I plan to share parts of my own journey – past and present. I hope to represent and reflect the honesty and vulnerability that unfolds through this process of experiencing life as a Black woman, wife, mother, sister, aunt, friend, leader and child of God. As the author, I desire to revisit the beauty as well as the beautiful scars within my own life metamorphosis. And now that Beyoncé has validated Black Is King, and our real life superhero Black Panther has transitioned in the physical, guess what…it’s time.

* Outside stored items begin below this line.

Relaxed point defects in LiGe3SbTe5 (R3m)

Each is one defect in a periodic cell, named by the atoms that it adds and removes. Nearby atoms may have rearranged, and its site needn't be the most stable one. Unless it was free, the lattice is the bulk crystal's, which may come from another functional.

Te in place of one Ge atom (Ge20Li7Sb7Te36, charge -2), relaxed in r2SCAN+rVV10:
70
Lattice="-8.4429 -7.3117 0 2.1107 -10.9676 0 0 -2.4372 17.7205" pbc="T T T"
Li -2.455 -11.521 0.004
Li -4.248 -14.759 0.082
Li -3.889 -7.683 0.052
Li -2.076 -3.72 0.064
Li 0.045 -7.523 0.201
Li -6.309 -17.529 0.898
Te -0.637 -10.153 1.304
Te -5.699 -6.394 1.487
Te -6.253 -13.391 1.945
Te -1.916 -6.084 1.926
Te 0.045 -2.402 1.851
Te -2.124 -13.572 1.965
Te -4.288 -9.889 1.961
Te -6.469 -15.9 3.231
Ge -0.046 -12.143 3.228
Ge -1.979 -8.695 3.232
Ge -6.256 -8.456 3.301
Ge -4.189 -5.039 3.339
Ge 0.041 -4.797 3.445
Ge -4.179 -12.251 3.541
Te -6.349 -18.212 5.409
Te -4.165 -14.607 5.44
Te -6.303 -10.947 5.445
Te -2.072 -10.934 5.426
Te -4.194 -7.321 5.419
Te -2.105 -3.609 5.396
Te -0.068 -7.206 5.505
Ge -4.205 -17.074 6.881
Ge -6.358 -13.406 6.918
Ge -2.147 -13.414 6.907
Ge -4.209 -9.742 6.899
Ge 0.002 -9.69 6.933
Ge -2.115 -6.04 6.938
Ge -0.048 -2.41 6.878
Te -6.33 -15.8 8.934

In these present moments, I have the ability to talk with my Black son and Black husband about what that struggle brings, because we are actually experiencing it in different ways together. My son is growing up having bear witness to a Black president and first Black family. And he’s also learning more intimately about navigating his existence in the world, as the incidents of police brutality on unarmed Black men and women hit a tipping point in his 9th year. He sees a myriad of reflections of himself in various stages of emotion. He has questions, and we explore the answers together.
I’m a servant leader who believes we have the ability to lift as we climb. To be an ear or a voice for someone else in need. Pay it forward. Share. Be authentic. Live, love, and laugh to the fullest. We are all changing in this new season. The world is shifting right before our very eyes. There’s a metamorphosis taking place.
Welcome to Black Butterfly.
KK is an energetic storyteller, creative marketer and, servant leader with a kaleidoscope of professional pathways in music, print publishing, and television. Currently, KK is a marketing executive at a major media company. Faith and family anchor KK’s ambitions, and she believes Luke 12:48 holds true, “from everyone who has been given much, much will be demanded; and from the one who has been entrusted with much, much more will be asked.” KK leverages her gifts, talents, and abilities in support of advancing others, particularly in motivating her 9-year-old son CMK.
Passionate about education and inclusion, KK is a graduate of New York University, with an MS in Integrated Marketing. She supports her undergrad alma-mater, Wesleyan University, with dual alumni volunteer leadership roles. As a Trustee on the Oliver Scholars board, preparing high achieving African American and Latino students for academic success is a priority. Through her writing and in her relationships, KK continues to unpack and explore life transformations the only way she knows how – with unconditional love, raw honesty and a touch of humor.